It may have been a while but Oli Brown was back on the open road with his band to the delight of the crowd. Opening with ‘Thinking About Her’ it was straight into the blues, with the deeper notes complimenting the bass and that voice all combining to make it thrilling to watch from the start. Oli Brown has come a long way since his teenage years recording ‘Open Road’, his immense talent shines through from the opening notes of the set, he plays with such energy, passion and vibrancy in whatever style of music, and this is what makes him such a joy to watch live. With Kev Hickman on drums and Aaron Spiers on bass completing the band for the solo shows, they brought with them a more exuberant tone to the songs, and enhanced every note and hook played by Oli, who was a maestro on the guitar with the way he made it sound, be it soft or loud, delicate notes or killer riffs. With songs from across all 3 albums, there was a mixture to delight everyone there, with excellent versions of ‘Manic Bloom ‘and ‘Speechless’, to the fast paced country-blues ‘Evil Soul’ which has a skiffle influence, before it was on to ‘The Devil In Me’ with its delicious groove as the vocals glided through the song.

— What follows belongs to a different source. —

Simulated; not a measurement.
{"formula": "VBr2·2H2O", "space_group": "C2/m", "property": "phonon spectrum", "method": {"name": "harmonic phonons by finite displacements in r²SCAN+U+rVV10", "program": "Our DFT code for the forces and phonopy 4.13 for the interpolation, with our own scripts for the force constants and sums", "known_error": "In our tests of r²SCAN, 11 of 136 crystals with a measured structure had an imaginary mode, and in 7 crystals whose lowest mode was at 20i to 73i cm⁻¹, VASP's lay within 9 cm⁻¹ of it."}, "notes": ["The force constants are from frozen waves at 6 distinct wavevectors, on a superlattice that is at least 7 Å across.", "The LO–TO splitting is from Born charges and ε∞ found by perturbation theory in our DFT code with PBEsol+U, on the crystal as relaxed in PBEsol+U, with a U of 2.4 eV on V, so the longitudinal modes and the highest frequency are less sure than the rest.", "The optical frequencies at Γ are without the shift of the longitudinal modes.", "The zone's boundary is listed only where a wave doubles the cell.", "The dispersion's lines are in the reciprocal axes of the conventional cell, and run from Γ up to the wave that doubles the primitive cell. A point with * is interpolated, which is least sure for the lowest branches, and can make a real mode imaginary. At ζ = 0 the longitudinal modes have their shift for that direction. On a superlattice under 10 Å across, a low mode with * can be off by half or more, as one was in our test of HfVGe.", "A negative frequency is an imaginary one.", "Wavevectors q are in the reciprocal axes of the conventional cell.", "The remaining notes are on the crystal's structure and ground state.", "In our tests on oxides, the gap in r²SCAN with a U missed measured ones by 0.5 eV on average, and was about as often too wide as too narrow.", "r²SCAN+U+rVV10 can choose the wrong magnetic order, or give one to a crystal that really has none."], "caution": "Some of these results are doubtful; see the notes after them.", "structure": {"cell": {"a": 7.553, "b": 8.934, "c": 3.749, "beta": 97.33}, "sites": [["V", "2a", 0, 0, 0], ["O", "4g", 0, 0.2363, 0], ["H", "8j", 0.0805, 0.3008, 0.1541], ["Br", "4i", 0.2497, 0, 0.5577]], "relaxed_in": "r²SCAN+U+rVV10 (U = 1 eV on V)", "starting_structure": "a calculated one from the Alexandria database"}, "values": {"has_imaginary_modes": true, "most_imaginary_frequency_cm-1": -33, "most_imaginary_at": "Γ", "highest_frequency_cm-1": 3678, "optical_frequencies_at_gamma_cm-1": [-33, 95, 111, 116, 146, 150, 167, 182, 187, 232, 271, 293, 385, 395, 459, 485, 588, 610, 1613, 1634, 3548, 3553, 3599, 3617], "highest_longitudinal_frequency_at_gamma_cm-1": 3678, "frequencies_at_zone_boundary_cm-1": {"q = (1, 0, 1/2)": [-29, 54, 71, 78, 117, 119, 127, 138, 145, 166, 187, 207, 232, 291, 353, 375, 391, 439, 457, 592, 620, 1613, 1631, 3548, 3567, 3599, 3617], "q = (1, 0, 0)": [27, 61, 70, 93, 98, 116, 119, 122, 152, 153, 170, 201, 218, 249, 338, 367, 426, 445, 475, 562, 612, 1622, 1642, 3553, 3589, 3599, 3623], "q = (1/2, 1/2, 0)": [27, 32, 45, 83, 110, 117, 117, 133, 137, 175, 176, 212, 251, 259, 300, 382, 434, 457, 460, 584, 611, 1622, 1629, 3557, 3558, 3599, 3645], "q = (1/2, 1/2, 1/2)": [40, 62, 78, 95, 112, 123, 124, 135, 139, 172, 176, 208, 236, 314, 325, 373, 415, 435, 455, 590, 606, 1618, 1625, 3551, 3563, 3599, 3619], "q = (0, 0, 1/2)": [54, 75, 81, 106, 111, 117, 126, 126, 148, 151, 176, 217, 242, 287, 373, 379, 416, 430, 439, 577, 608, 1618, 1626, 3548, 3563, 3599, 3624]}, "dispersion_cm-1": {"(ζ, 0, 0)": {"ζ = 0": [-33, 0, 0, 0, 111, 116, 126, 146, 150, 167, 186, 215, 255, 293, 311, 385, 395, 459, 485, 588, 610, 1613, 1634, 3548, 3553, 3599, 3666], "ζ = 1/2*": [33, 34, 55, 56, 110, 113, 126, 137, 140, 159, 186, 219, 247, 254, 316, 384, 430, 457, 461, 579, 613, 1615, 1634, 3549, 3562, 3601, 3648], "ζ = 1": [27, 61, 70, 93, 98, 116, 119, 122, 152, 153, 170, 201, 218, 249, 338, 367, 426, 445, 475, 562, 612, 1622, 1642, 3553, 3589, 3599, 3623]}, "(0, ζ, 0)": {"ζ = 0": [-33, 0, 0, 0, 95, 111, 116, 146, 165, 167, 182, 187, 232, 271, 293, 385, 403, 460, 485, 588, 610, 1630, 1634, 3553, 3599, 3602, 3617], "ζ = 1/2*": [11, 40, 49, 65, 87, 115, 120, 137, 156, 166, 175, 184, 231, 254, 319, 374, 416, 454, 480, 579, 608, 1627, 1637, 3553, 3595, 3596, 3623], "ζ = 1": [27, 61, 70, 93, 98, 116, 119, 122, 152, 153, 170, 201, 218, 249, 338, 367, 426, 445, 475, 562, 612, 1622, 1642, 3553, 3589, 3599, 3623]}, "(0, 0, ζ)": {"ζ = 0": [-33, 0, 0, 0, 111, 116, 117, 146, 150, 167, 186, 215, 241, 288, 293, 385, 395, 459, 485, 588, 614, 1613, 1634, 3548, 3553, 3599, 3640], "ζ = 1/4*": [25, 49, 55, 73, 111, 119, 124, 137, 139, 161, 185, 224, 242, 288, 313, 383, 410, 454, 461, 582, 611, 1615, 1630, 3548, 3558, 3598, 3632], "ζ = 1/2": [54, 75, 81, 106, 111, 117, 126, 126, 148, 151, 176, 217, 242, 287, 373, 379, 416, 430, 439, 577, 608, 1618, 1626, 3548, 3563, 3599, 3624]}}, "density_of_states": {"bin_width_cm-1": 200, "percent_of_modes": [41, 19, 14, 4, 0, 0, 0, 0, 7, 0, 0, 0, 0, 0, 0, 0, 0, 11, 4], "percent_imaginary": 0.3}, "mean_frequency_cm-1": null, "zero_point_energy_meV_per_atom": null, "vibrational_entropy_J_per_K_mol_atoms": null, "isochoric_heat_capacity_J_per_K_mol_atoms": null}, "ground_state": {"method": "r²SCAN+U+rVV10", "program": "our DFT code", "energy_above_hull_meV_per_atom": 0, "magnetic_order": "antiferromagnetic"}, "notes_on_the_results": {"notes": ["There are imaginary modes at 2 of the 6 wavevectors that were calculated. The lowest calculated mode is 33i cm⁻¹ at Γ. It has 60% of its kinetic energy on Br and 39% on O. O moves furthest. So the crystal would distort at 0 K, unless zero-point motion prevents it. Heat can make such a structure stable, which harmonic phonons can't show.", "The sums over the modes don't count as values, since they need every mode to be real. With every imaginary mode, which is 0.3% of all, taken as a real one of the same size, the sums over the zone give a mean frequency of 842 cm⁻¹, a zero-point energy of 156.6 meV per atom, and at 298 K an entropy of 23.3 and a heat capacity of 16.8 J/(K·mol of atoms). The lowest gap in the spectrum runs from 485 to 562 cm⁻¹.", "The forces are those of its calculated antiferromagnetic order at 0 K."]}, "run_times": {"this_property": ["Our DFT code, r²SCAN+U+rVV10 single point, 76 runs (spin-polarised): from 11 s (18 atoms, 64 k-points) to 42 s (36 atoms, 32 k-points) on 16 vCPUs (Intel Xeon), summing to 28 min.", "Our DFT code, PBEsol+U single point (18 atoms, 36 k-points, spin-polarised): 11 s on 4 vCPUs (Intel Xeon).", "Our DFT code, PBEsol+U relaxation, 2 runs (18 atoms, spin-polarised): 15 s (36 k-points, 10 steps) and 19 s (175 k-points, 2 steps) on 16 vCPUs (Intel Xeon).", "Our DFT code, PBEsol+U single point with band energies, 3 runs (18 atoms, 175 k-points, spin-polarised): from 8 s (bands at 30 k-points) to 13 s (bands at 21 k-points) on 16 vCPUs (Intel Xeon), summing to 32 s.", "Our DFT code, PBEsol+U DFPT permittivity and Born charges with their ground state (18 atoms, 63 k-points, further k-points of its own for the field's response, spin-polarised): 23 s on 16 vCPUs (Intel Xeon).", "phonopy, phonon spectrum and thermal properties from given force constants (9 atoms): 4 s on 4 vCPUs (AMD EPYC).", "phonopy, phonon density of states from given force constants (9 atoms): 3 s on 4 vCPUs (AMD EPYC).", "phonopy, phonon dispersion from given force constants (9 atoms): 2 s on 4 vCPUs (AMD EPYC).", "Together these used 7.9 vCPU-hours."]}}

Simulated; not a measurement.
{"formula": "MgS", "space_group": "Fm-3m", "property": "point defect", "of": {"defect": "S vacancy"}, "method": {"name": "r²SCAN supercell at one k-point, searched from several starting structures in PBEsol, corrected for its size, and set against HSE06's band edges", "program": "VASP 6.6.1, with our DFT code for the band edges and the permittivity, and pydefect 0.10.1 for the correction", "known_error": "Seven anion vacancies' levels were 0.6 eV from measured ones on average; formation energies were 0.5 eV off for Schottky and Frenkel pairs, nearly all in halides, and a like calculation of neutral oxygen vacancies was 0.8 eV off."}, "notes": ["Charges from +2 to 0 were calculated, in a supercell of 54 atoms whose images lie 11.0 Å apart. There, at one mean-value k-point, away from Γ, VASP relaxed seven defect structures with PBEsol, and then, with r²SCAN, the best at each charge that the defect held. A relaxation stops, often at its first step in the second functional, once it is predicted to gain under 4 meV more in the first or 8 meV in the second, and that gain is counted. One that runs out of steps may have up to 50 meV left. The size correction (after Kumagai and Oba) uses a static permittivity of 14.5.", "Aligned by the mean electrostatic potential, HSE06's valence-band top lies 0.43 eV below r²SCAN's, and its conduction-band bottom 0.06 eV below r²SCAN's, whose gap is 3.43 eV with the supercell's settings. Unless it is said below, a deep level stays put while those edges move, so its depth changes by that edge's shift.", "The remaining notes are on the crystal's structure and ground state.", "The gap in r²SCAN is typically 20 to 30% too narrow, by our tests."], "caution": "Some of these results are doubtful; see the notes after them.", "structure": {"cell": {"a": 5.204}, "sites": [["Mg", "4a", 0, 0, 0], ["S", "4b", 0.5, 0.5, 0.5]], "relaxed_in": "r²SCAN", "starting_structure": "a measured one from the Crystallography Open Database"}, "values": {"host_band_gap_eV": 3.81, "stable_charges": [2, 1, 0], "further_charges_may_be_stable": true, "transition_levels": [{"charges": "+2/+1", "above_valence_band_eV": 2.09, "below_conduction_band_eV": 1.71}, {"charges": "+1/0", "above_valence_band_eV": 2.63, "below_conduction_band_eV": 1.18}], "formation_energy_with_fermi_level_at_valence_band_top_eV": {"+2": -3.32, "+1": -1.23, "0": 1.4}, "formation_energy_with_fermi_level_in_mid_gap_eV": 0.48, "growth_for_these_energies": {"favours_the_defect": "most", "chemical_potentials_from_elements_at_0_K_eV": {"S": -3.35}, "in_equilibrium_with": ["elemental Mg"]}, "opposite_growth": {"chemical_potentials_from_elements_at_0_K_eV": {"S": 0.0}, "in_equilibrium_with": ["elemental S"], "adds_to_formation_energy_eV": 3.35}, "unpaired_electrons": {"+2": 0, "+1": 1, "0": 0}, "capture_of_a_carrier": {"charge_before": 1, "captures": "hole", "zero_phonon_line_eV": 2.09, "relaxation_energy_eV": 0.8, "mean_phonon_energy_meV": 38, "huang_rhys_factor": 20.8, "classical_barrier_to_nonradiative_capture_eV": 0.53, "emission_peak_if_radiative_eV": 1.3, "emission_width_at_300_K_eV": 0.52}}, "ground_state": {"method": "r²SCAN", "program": "our DFT code", "energy_above_hull_meV_per_atom": 0, "magnetic_order": "none"}, "notes_on_the_results": {"notes": ["At a charge of +2, its 6 nearest Mg (at first 2.60 Å away) move about 0.25 Å outwards. At a charge of +1, with one unpaired electron, its 6 nearest Mg (at first 2.60 Å away) move about 0.1 Å outwards. At a charge of 0, its 6 nearest Mg (at first 2.60 Å away) move about 0.05 Å inwards.", "At a charge of +1 the defect can capture a hole from the valence-band top, which frees 2.09 eV. The atoms then move, by 1.9 amu^½ Å in mass-weighted distance, and give 0.80 eV to phonons, so the emission peaks at 1.30 eV. Of that relaxation, 0.26 eV is the correction for the cell's size, mostly for the ions' polarisation beyond it. The motion and its forces are only those within the cell. By the forces that set off that motion, the phonons' mean energy is 38 meV, and so the Huang–Rhys factor is 21. That makes the band 0.41 eV wide at half its height in the cold, and 0.52 eV at 300 K. The two states' parabolas cross 0.53 eV up, which is the classical barrier to capture without light. Any error in HSE06's gap passes into these energies. Stiff modes rule the phonons' mean energy, so the Huang–Rhys factor is a lower bound. In our tests in GaN, this method's emission peaks were 0.15 to 0.9 eV too low.", "No run was made at a negative charge, since the search stops where PBEsol shows no level of the defect's own for more electrons, so such a state isn't ruled out.", "With the Fermi level less than 1.66 eV above the valence-band top its energy is below zero, so it would form until it had pushed the Fermi level back.", "HSE06 often makes so wide a gap too narrow, by a few tenths of an eV or, in the widest, by over 2 eV, so levels may lie further from one edge or both than is given, and one just inside the true gap may be missed. The edges' error also passes into the formation energies of charged states, and of those with a shallow or localised carrier.", "The remaining notes are on the crystal's structure and ground state.", "Learned potentials relaxed some other structures of this formula and put them higher, and DFT didn't calculate them, so one may still be lower."]}, "run_times": {"this_property": ["Our DFT code, r²SCAN single point (2 atoms, 6×6×6 k-mesh): 3 s on 4 vCPUs (Intel Xeon).", "Our DFT code, HSE06 single point with band energies (2 atoms, 5×5×5 k-mesh, bands at 3 k-points): 2 s on 16 vCPUs (AMD EPYC 9R45).", "Our DFT code, r²SCAN single point with band energies (2 atoms, 8×8×8 k-mesh, bands at 4 k-points): 6 s on 4 vCPUs (Intel Xeon).", "Our DFT code, r²SCAN DFPT Γ-point phonons, permittivity and Born charges with their ground state (2 atoms, 6×6×6 k-mesh, 6×6×6 k-mesh for the density and further k-points of its own for the field's response): 13 s on 4 vCPUs (Intel Xeon).", "pydefect, finite-size charge corrections, 8 runs: 2 to 3 s each on 4 vCPUs, summing to 19 s.", "Its runs, timed or not, include those on the perfect crystal, and any on an element, but not those behind its hull of competing phases."]}}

Then Oli remained alone on the stage to play a 3 song acoustic set, which was just absolutely stunning, this was a real goosebumps moment that left you rooted to the spot and totally bewitched by the performance. With just the guitar and that velvety voice, he weaved a spell with such a passionate performance, full of lyrics that tell a story you can connect with and ‘Easy Lover’ and ‘I’m In Over My Head’, although toned down, were in a way far more powerful. Then ‘Wasted Love’ was sung and it was just one of those wow moments, with Oli’s vocals soaring over the guitar, only someone with a heart of stone could fail to be moved by such a sublime and breathtaking performance.
Bringing the tone into a more upbeat tempo again ‘You Can Only Blame Yourself’ and ‘Love’s Gone Cold’ with its blues infused tone where every note was a joy to hear, as well as a superb bass solo which showcased the versatile skills of Aaron. The D’Angelo cover of ‘Brown Sugar’ with a more funky rhythm went down well with the crowd and ‘Mr Wilson’ had an extended guitar solo that came alive in the hands of Oli Brown and why he is one of the greatest guitarists of his generation. The very popular ‘Stone Cold (Roxanne)’ came to life in the venue as the crowd sang back “Roxanne” with equal enthusiasm and rounded off what had been a spectacular set.

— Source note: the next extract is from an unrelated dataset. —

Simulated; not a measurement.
{"formula": "La4Ni3O10", "space_group": "I4/mmm", "property": "magnetic ground state among collinear orders", "method": {"name": "r²SCAN+U (U = 2.4 eV on Ni)", "program": "dft", "known_error": "On oxides and halides with a U in our tests, it told rightly whether a magnet has a net moment or is an antiferromagnet in 158 of 184, missed measured ordered moments by 0.3 μB on average, and gave an order to 10 of 11 that really have none."}, "notes": ["The moments are spins alone, and a site's is that within a sphere whose radius is about 0.4 of its atom's shortest bond.", "A label such as Ni1 counts that element's sites, in the structure's order.", "The polarisation is averaged over about 0.1 eV.", "A measured crystal that otherwise matches it is reported with a distortion to a lower symmetry, which the calculated one lacks.", "A real form can lie above another if it is made at high pressure or temperature. DFT can also misrank two forms, as r²SCAN puts rutile above anatase, and hcp Co above bcc."], "caution": "Some of these results are doubtful; see the notes after them.", "values": {"magnetic_order": "ferromagnetic", "kind_of_order_is_decided_in_this_method": false, "net_moment_μB_per_formula_unit": 4.0, "magnetisation_T": 0.23, "site_moments_μB": {"Ni1": 1.18, "Ni2": 1.41, "O1": -0.05, "O2": -0.04, "O3": 0.04}, "spin_polarisation_at_fermi_level_percent": 100, "whole_band_gap_of_the_insulating_spin_eV": 2.61, "list_of_orders": [{"order": "spins opposed in none of the Ni1–Ni1 pairs at 3.85 Å, none of the Ni2–Ni2 pairs at 3.85 Å, none of the Ni1–Ni2 pairs at 3.90 Å and all of the Ni2–Ni2 pairs at 6.74 Å", "energy_meV_per_magnetic_atom": -0.1}, {"order": "parallel spins", "energy_meV_per_magnetic_atom": 0}, {"order": "spins opposed in none of the Ni1–Ni1 pairs at 3.85 Å, none of the Ni2–Ni2 pairs at 3.85 Å, half of the Ni1–Ni2 pairs at 3.90 Å and all of the Ni2–Ni2 pairs at 6.74 Å", "energy_meV_per_magnetic_atom": 23}, {"order": "spins opposed in all of the Ni1–Ni1 pairs at 3.85 Å, all of the Ni2–Ni2 pairs at 3.85 Å, all of the Ni1–Ni2 pairs at 3.90 Å and half of the Ni2–Ni2 pairs at 6.74 Å (0.3 to 1.3 μB on Ni)", "energy_meV_per_magnetic_atom": 252}]}, "structure": {"cell": {"a": 3.845, "c": 27.942}, "sites": [["La", "4e", 0, 0, 0.3017], ["La", "4e", 0, 0, 0.433], ["Ni", "2a", 0, 0, 0], ["Ni", "4e", 0, 0, 0.1397], ["O", "4c", 0, 0.5, 0], ["O", "4e", 0, 0, 0.0682], ["O", "4e", 0, 0, 0.2165], ["O", "8g", 0, 0.5, 0.1392]], "relaxed_in": "r²SCAN+U (U = 2.4 eV on Ni)", "starting_structure": "a calculated one from the Materials Project"}, "ground_state": {"method": "r²SCAN+U", "program": "dft", "energy_above_hull_meV_per_atom": 12}, "notes_on_the_results": {"notes": ["By their coarse meshes of k-points, the list's energies can be several meV off.", "In r²SCAN the crystal comes out ferrimagnetic instead.", "The crystal lies 12 meV per atom above another structure of this formula, a measured one (COD 1521522) in space group Cmce.", "The magnetic order is undecided, since the lowest states are too close to rank with confidence. One of them has opposed spins and no net moment, and the values are for another. The pairs that O bridges at over 140° are Ni–O–Ni at 3.85 Å (179 to 180°) and 3.90 Å (180°).", "No state is clearly lower than this one, of those found from 12 collinear starts. The list's distances and energies, per Ni, are from rougher runs with fewer k-points, on the structure relaxed from parallel spins. With the full k-points, and relaxed only where that promised a gain, the best other state lies 0.1 meV per Ni lower. That is so slight that parallel spins are shown by convention. The list leaves out further states, from +27 up.", "The Ni ions lie on a symmetry axis and, by a rough count from the net moment, may have their d level partly filled, and no run started from a Jahn–Teller distortion that alternates from ion to ion. So r²SCAN+U could have missed a gap that needs such a distortion, or an order of the orbitals or charges.", "The electrons with a U may settle in several states, and this is the lowest that a search found in this cell.", "It is a half-metal, with its gap in the minority spin.", "The crystal comes out as a metal with its U, which suits insulators: a U favours moments, and an order of charges or orbitals that would open a gap can be missed."]}}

With the crowd shouting for more it was left to ‘Black Betty’, which in the hands of the Oli Brown Band was a maelstrom of sound, with a monumental drum solo from Kev, that was measured, controlled and exciting to watch, and the band along with the crowd were making the most of the final song of the evening as the entire room reverberated to the sound of clapping and singing. Blues, Rock, Acoustic, Oli Brown was the master of them all at The Flowerpot and regardless of which genre was played, none of the music need a definition as it was quite simply a sensational live performance.